A warning will be issued when the config is loaded because the setting `ham_level` from the section `app` is not known to
the default config. The setting and value of `ham_level` will not be loaded in the config and will not be usable in the
application if it's not present in `default.yml`. As per the example above, you are not forced to set a value for
settings in the default config (see `api_key`), but the setting needs to be there.

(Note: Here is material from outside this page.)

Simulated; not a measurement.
{"material": "amorphous Si₅₉P₂₅Al₁₆ oxide", "family": "silicate glasses and oxynitrides", "design": {"base": "Si", "second": "P", "second_percent": 25, "third": "Al", "third_percent": 16, "fourth": null, "fourth_percent": 0, "nitrogen": 0}, "nominal_atomic_percent": {"Al": 5.25, "O": 67.16, "P": 8.21, "Si": 19.38}, "method": "The learned potential PET-MAD-S 1.6 cooled 6 melts of about 102 atoms (starting temperature 4200 to 4500 K) at 92 to 99 K/ps, with its pressure corrected to DFT's, to 45% of their starting temperature, and then to 300 K in a few ps. r²SCAN+rVV10 then relaxed each glass's atoms and volume at 0 K. Springs kept the hot anions from pairing. So fast a quench leaves more disorder than a real glass has, and the composition may really crystallise or unmix. VASP then calculated the cells in r²SCAN+rVV10 at one k-point, without spin. A cell counts as relaxed if no force is over 0.15 eV/Å. A learned potential proposes how the ions follow a strain or a field, and directions in which it slides are pinned. That can leave one cell's modulus a fifth too high. The moduli are Voigt's averages, an upper bound. Neighbours are counted within 1.32 times the cation's usual distance to its three nearest anions, and their means are over the cations. The mean bond length averages each kind of bond's median. The formation energy is from the elements' crystals and molecules, whose runs had their own cutoff and k-meshes, with no correction. The electrons' responses are plain r²SCAN's. The spectrum is of independent electrons on a finer mesh, with the empty bands raised by HSE06's shift. Tauc's line is fitted where α is 30,000 to 200,000 per cm, and no gap is given where it ends well below the cells' lowest transitions. The index is at 633 nm, from ε∞ in a finite field, with that spectrum's dispersion.", "check_against_measurements": {"summary": "Against measurements on dense films and bulk glasses of oxides and oxynitrides, this method's mean error, and its root-mean-square error in a change, were: density 1% low and 5% (45 cases); Young's modulus 18% low and 21% (29 cases); index 1% high and 3% (34 cases); dielectric constant κ 3% low and 37% (76 cases); Tauc gap 13% low and 23% (31 cases, and 1 with no value). Over amorphous materials of all sorts, they were 1% high and 2% for 50 bond lengths, and 1% high and 13% for 53 coordination numbers. No formation energy or thermal conductivity was compared.", "properties": {"density": {"bar": "met", "least_change_taken_as_resolved": "12%"}, "Young's modulus": {"bar": "missed, with an error in a change of 21% (23% among films), against a bar of 11% and 64% for predicting no change", "least_change_taken_as_resolved": "26%"}, "refractive index": {"bar": "missed, with an error in a change of 4.1% among films, against a bar of 3.5% and 19% for predicting no change", "least_change_taken_as_resolved": "7%"}, "dielectric constant κ": {"bar": "missed, with an error in a change of 37% (45% among films), against a bar of 15% and 90% for predicting no change", "least_change_taken_as_resolved": "57%"}, "Tauc gap": {"bar": "missed, with an error in a change of 23%, against a bar of 9% and 39% for predicting no change", "least_change_taken_as_resolved": "26%"}, "mean bond length": {"bar": "missed, with an error in a change of 2.7% among films, against a bar of 2% and 22% for predicting no change", "least_change_taken_as_resolved": "4%"}, "mean coordination number": {"bar": "missed, with an error in a change of 13% (15% among films), against a bar of 10% and 69% for predicting no change", "least_change_taken_as_resolved": "17%"}}}, "density_g_per_cm3": {"mean": 2.304, "standard_error": 0.018, "cells": 5}, "youngs_modulus_gpa": {"mean": 62.86, "standard_error": 4.648, "cells": 5}, "refractive_index": {"mean": 1.475, "standard_error": 0.006, "cells": 3}, "static_dielectric_constant": {"mean": 3.987, "standard_error": 0.079, "cells": 3}, "tauc_gap_ev": {"mean": 7.449, "standard_error": 0.143, "cells": 3}, "mean_coordination": {"mean": 4.042, "standard_error": 0.008, "cells": 5}, "mean_bond_length_angstrom": {"mean": 1.62, "standard_error": 0.004, "cells": 5}, "formation_energy_ev_per_atom": {"mean": -2.821, "standard_error": 0.01, "cells": 5}, "reuss_lower_bound_on_youngs_modulus_gpa": 55.949, "neighbours": {"Al": {"O": {"number": 4.154, "median_distance_angstrom": 1.754}}, "O": {"Al": {"number": 0.316, "median_distance_angstrom": 1.754}, "P": {"number": 0.491, "median_distance_angstrom": 1.534}, "Si": {"number": 1.167, "median_distance_angstrom": 1.62}}, "P": {"O": {"number": 4.0, "median_distance_angstrom": 1.534}}, "Si": {"O": {"number": 4.03, "median_distance_angstrom": 1.62}}}, "spectrum": {"note": "Near and below the gap it includes the defect states that so fast a quench leaves.", "photon_energy_ev": [6.4, 6.9, 7.4, 7.9, 8.4, 8.9, 9.4, 9.9, 10.4], "epsilon_2": [0.003, 0.011, 0.031, 0.072, 0.134, 0.277, 0.455, 0.725, 1.092]}, "notes_on_the_results": {"remarks": ["Cell 1 gave no relaxation. The relaxation stalled.", "HSE06's highest filled and lowest empty levels at Γ, which may be a defect's, lie 6.04, 6.43, 5.07 eV apart in the cells. It puts the six levels on each side of the gap 1.12 eV further apart, on average, than r²SCAN does.", "Tauc's line is fitted to the cells' mean r²SCAN spectrum of independent electrons, raised by that much, where α is 30,000 to 200,000 cm⁻¹. α first reaches 10,000 cm⁻¹ at 7.65 eV and 100,000 cm⁻¹ at 9.25 eV.", "The cells' own indices are 1.471, 1.486, 1.467, and those cells' mean density is 2.291 g/cm³."]}, "run_times": ["melt and quench on the learned potential PET-MAD-S 1.6 (with VASP's single points, to correct its pressure), 4 runs (100 to 104 atoms): 4,002 to 9,952 s each on 4 vCPUs (AMD EPYC, Intel Xeon).", "r²SCAN+rVV10 relaxation in VASP, 6 runs (98 to 104 atoms): 297 to 533 s each on 16 vCPUs (AMD EPYC, Intel Xeon).", "melt and quench on the learned potential PET-MAD-S 1.6, 2 runs (98 to 104 atoms): 4,109 to 7,243 s each on 4 vCPUs (AMD EPYC, Intel Xeon).", "r²SCAN response to a field in VASP, 3 runs (103 to 104 atoms): 1,157 to 1,673 s each on 16 vCPUs (AMD EPYC).", "r²SCAN response to a field in VASP (again, by damped steps, as the Born charges had missed their sum rule), 2 runs (103 to 104 atoms): 1,020 to 2,982 s each on 16 vCPUs (AMD EPYC).", "r²SCAN+rVV10 force constants in VASP, 3 runs (103 to 104 atoms): 464 to 1,005 s each on 16 vCPUs (AMD EPYC).", "r²SCAN+rVV10 elastic constants in VASP, 5 runs (98 to 104 atoms): 850 to 1,082 s each on 16 vCPUs (AMD EPYC, Intel Xeon).", "HSE06 levels in VASP, 3 runs (103 to 104 atoms): 134 to 196 s each on 16 vCPUs (AMD EPYC, Intel Xeon).", "r²SCAN optical spectrum in VASP, 3 runs (103 to 104 atoms): 366 to 651 s each on 16 vCPUs (AMD EPYC, Intel Xeon)."]}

#### Forcing all default settings to have values

There is a special flag called `critical_settings` that is passed to the function `setup_config` from the module.
This flag is set to `True` by default and will make Opset raise an error if there is no
value defined for a setting in `default.yml` after having applied all possible configuration files and environment
variables.

## Usage Guide

You interact with the library through the function `opset.setup_config` to set up the config and with the
singleton object `opset.config` to read config values. Optionally Opset can also manage your
application logging via the function `opset.load_logging_config` or the argument `setup_logging` from the
function `opset.setup_config`. The `opset.config` object is a singleton which means that no matter where
it is accessed in the code and the loading order, as long as it has been initiated with `opset.setup_config` it
will hold the same configuration values in all of your application.

The library expects that your project will contain [YAML](https://yaml.org/) files named `default.yml` and
(optionally) `local.yml` and `unit_test.yml`. You will be able to point to the location of those config files when
invoking `opset.setup_config` as the second positional argument. The file `default.yml` should be committed and follow your
project and should not contain any secrets. The files `local.yml` and `unit_test.yml` should be added to your
`.gitignore` to avoid having them committed by accident as those files can contain secrets.

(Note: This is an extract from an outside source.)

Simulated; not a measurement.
{"formula": "Cu2CdSnTe3S", "space_group": "Cm", "property": "point defect", "of": {"defect": "S vacancy"}, "method": {"name": "r²SCAN+rVV10 supercell at one k-point, searched from several starting structures in PBEsol, corrected for its size, and set against HSE06's band edges", "program": "VASP 6.6.1, with our DFT code for the band edges and the permittivity, and pydefect 0.10.1 for the correction", "known_error": "Seven anion vacancies' levels were 0.6 eV from measured ones on average; formation energies were 0.5 eV off for Schottky and Frenkel pairs, nearly all in halides, and a like calculation of neutral oxygen vacancies was 0.8 eV off."}, "notes": ["The remaining notes are on the crystal's structure and ground state.", "The ground state's two gaps alone don't show whether spin–orbit coupling has inverted the bands.", "r²SCAN+rVV10 puts Cu's and Ag's filled d levels too high, so such a compound's gap is typically 0.6 to 1.1 eV too narrow, and can close."], "caution": "Some of these results are doubtful; see the notes after them.", "values": {"host_band_gap_eV": 0.73, "stable_charges": [0], "further_charges_may_be_stable": true, "transition_levels": [], "formation_energy_with_fermi_level_at_valence_band_top_eV": {"0": 1.39}, "formation_energy_with_fermi_level_in_mid_gap_eV": 1.39, "growth_for_these_energies": {"favours_the_defect": "most", "chemical_potentials_from_elements_at_0_K_eV": {"S": -0.79}, "in_equilibrium_with": ["the phases into which the crystal would decompose, in its place", "elemental Cu", "solid SnTe from the Materials Project", "solid Cu₃SnS₄ from Alexandria", "solid Cu₅Sn₂Te₇ from the Materials Project"]}, "opposite_growth": {"chemical_potentials_from_elements_at_0_K_eV": {"S": -0.64}, "in_equilibrium_with": ["the phases into which the crystal would decompose, in its place", "solid SnTe from the Materials Project", "solid Cu₃SnS₄ from Alexandria", "solid Cu₅Sn₂Te₇ from the Materials Project", "solid Sn₄Te₅ (structure by analogy)"], "adds_to_formation_energy_eV": 0.15}}, "structure": {"cell": {"a": 8.544, "b": 8.569, "c": 7.3, "beta": 125.2}, "sites": [["Cu", "4b", 0, 0.2241, 0], ["Cd", "2a", 0.4687, 0, 0.4588], ["Sn", "2a", 0.0053, 0, 0.4693], ["Te", "2a", 0.6062, 0, 0.1873], ["Te", "4b", 0.1336, 0.25, 0.763], ["S", "2a", 0.101, 0, 0.2046]], "relaxed_in": "r²SCAN+rVV10", "starting_structure": "a calculated one from the Open Quantum Materials Database"}, "ground_state": {"method": "r²SCAN+rVV10", "program": "our DFT code", "energy_above_hull_meV_per_atom": 32, "magnetic_order": "none"}, "notes_on_the_results": {"notes": ["Charges from +2 to 0 were calculated, in a supercell of 48 atoms whose images lie 11.3 Å apart. There, at one mean-value k-point, away from Γ, VASP relaxed six defect structures with PBEsol, and then, with r²SCAN+rVV10, the best at each charge that the defect held. A relaxation stops, often at its first step in the second functional, once it is predicted to gain under 4 meV more in the first or 8 meV in the second, and that gain is counted. One that runs out of steps may have up to 50 meV left. The size correction (after Kumagai and Oba) uses a static permittivity of 12.5 to 14.3 by axis, from our DFT code's perturbation theory with r²SCAN. That functional gives this crystal a direct gap of only 0.22 eV, so the permittivity is a rough one, from a coarse k-mesh that avoids the points of high symmetry.", "Aligned by the mean electrostatic potential, HSE06's valence-band top lies 0.44 eV below r²SCAN+rVV10's, and its conduction-band bottom 0.11 eV above r²SCAN+rVV10's, whose gap is 0.18 eV with the supercell's settings. These values leave out spin–orbit coupling, which narrows the ground state's gap by 0.08 eV. Unless it is said below, a deep level stays put while those edges move, so its depth changes by that edge's shift.", "The defect is neutral at every Fermi level, with no level in the gap.", "At a charge of 0, its 2 nearest Cu (at first 2.28 Å away) move about 0.85 Å outwards, its nearest Sn (at first 2.49 Å away) moves about 0.55 Å inwards, and its nearest Cd (at first 2.57 Å away) moves about 0.05 Å inwards.", "These energies put the crystal 32 meV per atom above its competing phases of other formulas, so it is taken as level with them, which narrows the chemical potentials' range or fixes them.", "No run was made at a negative charge, since the search stops where PBEsol shows no level of the defect's own for more electrons, so such a state isn't ruled out."]}, "run_times": {"this_property": ["Our DFT code, r²SCAN single point, 2 runs (8 atoms): 8 s (45 k-points) and 16 s (180 k-points) on 4 vCPUs (AMD EPYC).", "Our DFT code, r²SCAN single point with band energies (8 atoms, 5×5×5 k-mesh, bands at 172 k-points): 20 s on 16 vCPUs (AMD EPYC).", "Our DFT code, r²SCAN single point with band energies, 2 runs (8 atoms, 5×5×5 k-mesh): 13 s (bands at 10 k-points) and 15 s (bands at 15 k-points) on 4 vCPUs (AMD EPYC).", "Our DFT code, HSE06 single point with band energies, 2 runs (8 atoms, 75 k-points): 96 s (bands at 5 k-points) and 2.2 min (bands at 3 k-points) on 16 vCPUs.", "Our DFT code, HSE06 single point (8 atoms, 75 k-points): 1.9 min on 16 vCPUs (Intel Xeon).", "Our DFT code, r²SCAN single point with band energies (8 atoms, 100 k-points, bands at 4 k-points): 23 s on 4 vCPUs (Intel Xeon 6975P-C).", "Our DFT code, r²SCAN DFPT permittivity and Born charges with their ground state (8 atoms, 45 k-points): 7.6 min on 4 vCPUs (AMD EPYC 9R45).", "Our DFT code, r²SCAN DFPT Γ-point phonons with their ground state (8 atoms, 45 k-points): 41 min on 4 vCPUs (Intel Xeon 6975P-C).", "pydefect, finite-size charge corrections, 3 runs: 2 to 3 s each on 4 vCPUs (Intel Xeon), summing to 8 s.", "Its runs, timed or not, include those on the perfect crystal, and any on an element, but not those behind its hull of competing phases."]}}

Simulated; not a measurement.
{"formula": "Ag3ReBr2F6", "space_group": "C2/m", "property": "refractive index and optical absorption", "method": {"name": "r²SCAN by independent particles, moved to HSE06's gap, without excitons, local fields, phonons or spin–orbit coupling", "program": "dft", "known_error": "We have no test on magnets, and in our tests on 54 other crystals with direct gaps over 1.2 eV, it missed the refractive index measured below the gap by 3% on average."}, "notes": ["Spin–orbit coupling, which is left out, may change the gap and this spectrum.", "The onsets share the error of HSE06's gap. In our one test on a magnet of a 4d or 5d metal HSE06's gap was about 2 eV wider than the measured one, and in 44 magnetic insulators of 3d metals it missed by 0.7 eV on average.", "The remaining notes are on the crystal's structure and ground state.", "The magnetic orders were compared without spin–orbit coupling, which is strong on Re, and can change which is lowest.", "r²SCAN can choose the wrong magnetic order, or give one to a crystal that really has none."], "caution": "Some of these results are doubtful; see the notes after them.", "structure": {"cell": {"a": 13.75, "b": 7.13, "c": 4.591, "beta": 91.29}, "sites": [["Ag", "2a", 0, 0, 0], ["Ag", "4f", 0.25, 0.25, 0.5], ["Re", "2d", 0, 0.5, 0.5], ["Br", "4i", 0.1849, 0, 0.1354], ["F", "4i", 0.3823, 0, 0.7135], ["F", "8j", 0.0595, 0.311, 0.7309]], "relaxed_in": "r²SCAN", "starting_structure": "a calculated one from the Alexandria database"}, "values": {"refractive_index_at_long_wavelengths": 1.93, "electronic_permittivity": 3.73, "refractive_index_at_589_nm": 2.14, "refractive_index_at_589_nm_by_polarisation": {"at 34° from c": 1.9, "at 35° from a": 2.16, "along b": 2.34}, "birefringence_at_long_wavelengths": 0.161, "birefringence_at_589_nm": 0.432, "abbe_number": null, "onset_of_direct_absorption_at_1_per_μm_eV": 1.5, "onset_above_band_gap_eV": 0.08, "onset_of_direct_absorption_at_10_per_μm_eV": 2.16, "direct_absorption_at_589_nm_per_μm": 6.6, "efficiency_of_an_ideal_solar_cell_0.5_μm_thick_by_direct_absorption_percent": 25.4}, "ground_state": {"method": "r²SCAN", "program": "dft", "energy_above_hull_meV_per_atom": 0, "magnetic_order": "antiferromagnetic", "kind_of_order_is_decided_in_this_method": false}, "notes_on_the_results": {"notes": ["Every transition is moved up by 1.04 eV, which makes the least direct gap 1.43 eV, as in HSE06. That is also its band gap, to within 0.02 eV.", "The transition across r²SCAN's least direct gap is forbidden or nearly so: its Kane energy 2|p|²/m is under 0.01 eV. No transition at that point up to 3.0 eV higher has a mean Kane energy of 1 eV.", "Some polarisation reaches 1 per μm at 1.49 eV, and at 1.95 eV all of them do, a spread of 0.46 eV. The first polarisation lies nearly perpendicular to the bc plane and the last along b, 90° apart. In between, the strongest absorption falls back to 0.16 per μm, at 1.70 eV.", "Up to 8 eV, the mean ε₂, smoothed by 0.1 eV, has 5 peaks, of which the lowest in energy and the most prominent are 0.73 at 1.6 eV, 1.5 at 2.2 eV, 3.4 at 6.7 eV and 4.2 at 7.4 eV.", "Light of 589 nm lies above the direct gap, so the index there is the real part of a complex one, which we haven't tested and which can change fast with the wavelength. The mean index doesn't rise from 656 nm to 486, where it is 2.10 and 1.74, so it has no Abbe number.", "Sunlight (AM1.5G) offers 32.1 mA/cm² above the band gap of 1.42 eV, of which a film 500 nm thick on a mirror, with no reflection at its front, absorbs 24.7. With only the radiative loss of a perfect absorber with that gap, a film's efficiency would be 25.4%. That is as uncertain as the absorption near the edge.", "The shift exceeds the gap that it corrects, so the strength of the absorption near the edge is uncertain. Where that absorption is strong, the index is uncertain too, even at long wavelengths. In a magnet one shift for all transitions is crude, and those within an ion's own shell, which colour many such crystals, are missing. If p, d or f levels of Re form a band edge, spin–orbit coupling mixes them, which can brighten a weak or forbidden transition, though not one that parity forbids, and can shrink the spread between polarisations.", "The remaining notes are on the crystal's structure and ground state.", "The magnetic order is undecided, since the lowest states are too close to rank with confidence.", "The gap depends on the order: in r²SCAN and on the same k-points, another state, with a net moment of 2.0 μB per formula unit, has a gap that is 0.06 eV narrower.", "Without a U, the gap in r²SCAN of a compound with moments on an open d shell can be several times too narrow."]}, "run_times": {"this_property": ["HSE06 single point with band energies (24 atoms, 18 k-points, bands at 5 k-points, spin-polarised): 3.2 min on 16 vCPUs (Intel Xeon).", "r²SCAN single point with independent-particle optics (24 atoms, 96 k-points, 24-point k-mesh for the optics, 226 bands, k·p interpolation between the k-points, spin-polarised): 2.6 min on 16 vCPUs (Intel Xeon).", "r²SCAN single point with independent-particle optics (24 atoms, 96 k-points, 1 k-point for the optics, 39 empty bands, spin-polarised): 63 s on 16 vCPUs (Intel Xeon).", "Together these used 1.8 vCPU-hours."]}}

The `opset.setup_config` function will handle everything from reading the YAML file containing your project's config values,
to loading them into your environment being mindful not to overwrite ENV variables already present. It needs to be
passed the name of your application along with the python style path (eg. `module.submodule`) to where the
`default.yml`, `local.yml` or `unit_test.yml` files are located in the project.

To initialize the configuration, use the function `opset.setup_config` and that's it. After that you can import
the variable `opset.config` from the module to use the config. You can safely import the config variable before
initializing it because access to the config object attributes is dynamic. It is important to note that the config is
built to be read-only, it gets populated when `opset.setup_config` and from then on you just read the values from
the config as needed in your implementation.

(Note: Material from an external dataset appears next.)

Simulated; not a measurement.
{"formula": "Rb4U3PuS12", "space_group": "Im-3m", "property": "magnetic ground state among collinear orders", "method": {"name": "r²SCAN+rVV10", "program": "dft", "known_error": "On compounds of Ce, Yb and the actinides in our tests, it told rightly whether a magnet has a net moment or is an antiferromagnet in 29 of 41, and gave moments to 30 of 43 that have no magnetic order."}, "notes": ["The moments are spins alone, and a site's is that within a sphere whose radius is about 0.4 of its atom's shortest bond.", "A label such as S1 counts that element's sites, in the structure's order.", "The values with spin–orbit coupling rest on a further run, with no atom moved and the spins started along c. All the others leave it out. A small change in an actinide's spin doesn't show that the coupling matters little.", "A partly filled 5f shell has several states in r²SCAN, and a calculation can end in one that is up to 0.1 eV per atom above the lowest, with another gap and another ranking of the magnetic orders.", "The moments on uranium and plutonium are the spins alone, without the orbital moment, which opposes the spin and is usually as large or larger. The real moments on uranium and plutonium, and their order, may be quite different, or they may vanish.", "r²SCAN puts the filled 5f levels of uranium and plutonium too high and the empty ones too low, so the real gap may be much wider than r²SCAN's."], "caution": "Some of these results are doubtful; see the notes after them.", "structure": {"cell": {"a": 10.371}, "sites": [["Rb", "8c", 0.25, 0.25, 0.25], ["U", "6b", 0, 0.5, 0.5], ["Pu", "2a", 0, 0, 0], ["S", "12d", 0.25, 0, 0.5], ["S", "12e", 0.2553, 0, 0]], "relaxed_in": "r²SCAN+rVV10", "starting_structure": "a calculated one from the Alexandria database"}, "values": {"magnetic_order": "antiferromagnetic", "kind_of_order_is_decided_in_this_method": true, "net_moment_μB_per_formula_unit": 0.0, "site_moments_μB": {"U": [1.16, -1.16, 0.05, -0.05], "Pu": [3.93, -3.93], "S1": 0.0, "S2": [0.07, -0.07, 0.04, -0.04, 0.0]}, "with_spin_orbit": {"sizes_of_spin_moments_μB": {"U": {"from": 0.05, "to": 1.06}, "Pu": 3.69}}, "without_it_on_the_same_k_points": {"sizes_of_spin_moments_μB": {"U": {"from": 0.04, "to": 1.16}, "Pu": 3.92}}, "list_of_orders": [{"order": "the ground state's order (spins opposed in half of the Pu–U pairs at 5.18 Å and all of the U–U pairs at 5.18 Å)", "energy_meV_per_magnetic_atom": -111}, {"order": "spins opposed in all of the Pu–U pairs at 5.18 Å and all of the U–U pairs at 5.18 Å", "energy_meV_per_magnetic_atom": -51}, {"order": "spins opposed in all of the Pu–U pairs at 5.18 Å and none of the U–U pairs at 5.18 Å", "energy_meV_per_magnetic_atom": -17.8}, {"order": "parallel spins", "energy_meV_per_magnetic_atom": 0}]}, "ground_state": {"method": "r²SCAN+rVV10", "program": "dft", "energy_above_hull_meV_per_atom": 38}, "notes_on_the_results": {"notes": ["By their coarse meshes of k-points, the list's energies can be several meV off.", "Spins are opposed in half of the Pu–U pairs at 5.19 Å and in all of the U–U pairs at 5.19 Å. The pairs that S bridges at over 140° are Pu–S–U at 5.19 Å (180°), half opposed; and U–S–U at 5.19 Å (180°), all opposed.", "This is the lowest state found from 16 collinear starts. The list's distances and energies, per magnetic atom, are from rougher runs with fewer k-points, on one structure close to the final one. With the two compared states relaxed and with the full k-points, this state lies 87 meV per magnetic atom below parallel spins. The list leaves out further states, from −2.3 up. The atoms that count as magnetic here are 2/3 of the U and all of the Pu.", "Parallel spins weren't found with it split alike, so the difference between the two isn't a coupling of spins alone.", "A distortion to a lower symmetry strains the crystal by up to 0.2% and shifts atoms by up to 0.05 Å, which is averaged out in the structure that is given. Before that averaging, 1/3 of U has 6 S (2 at 2.52, 2 at 2.54 and 2 at 2.55 Å) and 2/3 has 6 S (2 at 2.55, 2 at 2.59 and 2 at 2.64 Å); Pu has 6 S (2 at 2.63, 2 at 2.64 and 2 at 2.67 Å).", "The ground state's band edges weren't searched for again with spin–orbit coupling, so its gap with that may be too wide."]}}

The function setup_config takes the following arguments:

| Parameter | Description | Default value | Example
| --- | --- | --- | --- |
| `app_name` | The name of the application, usually the name of the repo. Ex: `myproject-example`. This will be used for finding the prefix to the environment variables. The name of the app will be uppercased and dashes will be replaced by underscores. | | `myproject-example` |
| `config_path` | A python path to where the configuration files are. Relative to the application. Ex: `tasks.config` would mean that the config files are located in the directory config of the directory tasks from the root of the repo. | | `tasks.config` |
| `critical_settings` | A boolean to specify how null settings in `default.yml` should be handled. If set to `True`, the function will raise an exception when a key in `default.yml` is not defined in `local.yml` or in an environment variable. | `True` | `True` |
| `setup_logging` | Whether the logging config should be loaded immediately after the config has been loaded. Default to `True`. | `True` | `True` |

### Making the difference between null and empty

The configuration is stored in YAML and follows the YAML standard. As such, it makes a distinction between `null` keys
and empty keys.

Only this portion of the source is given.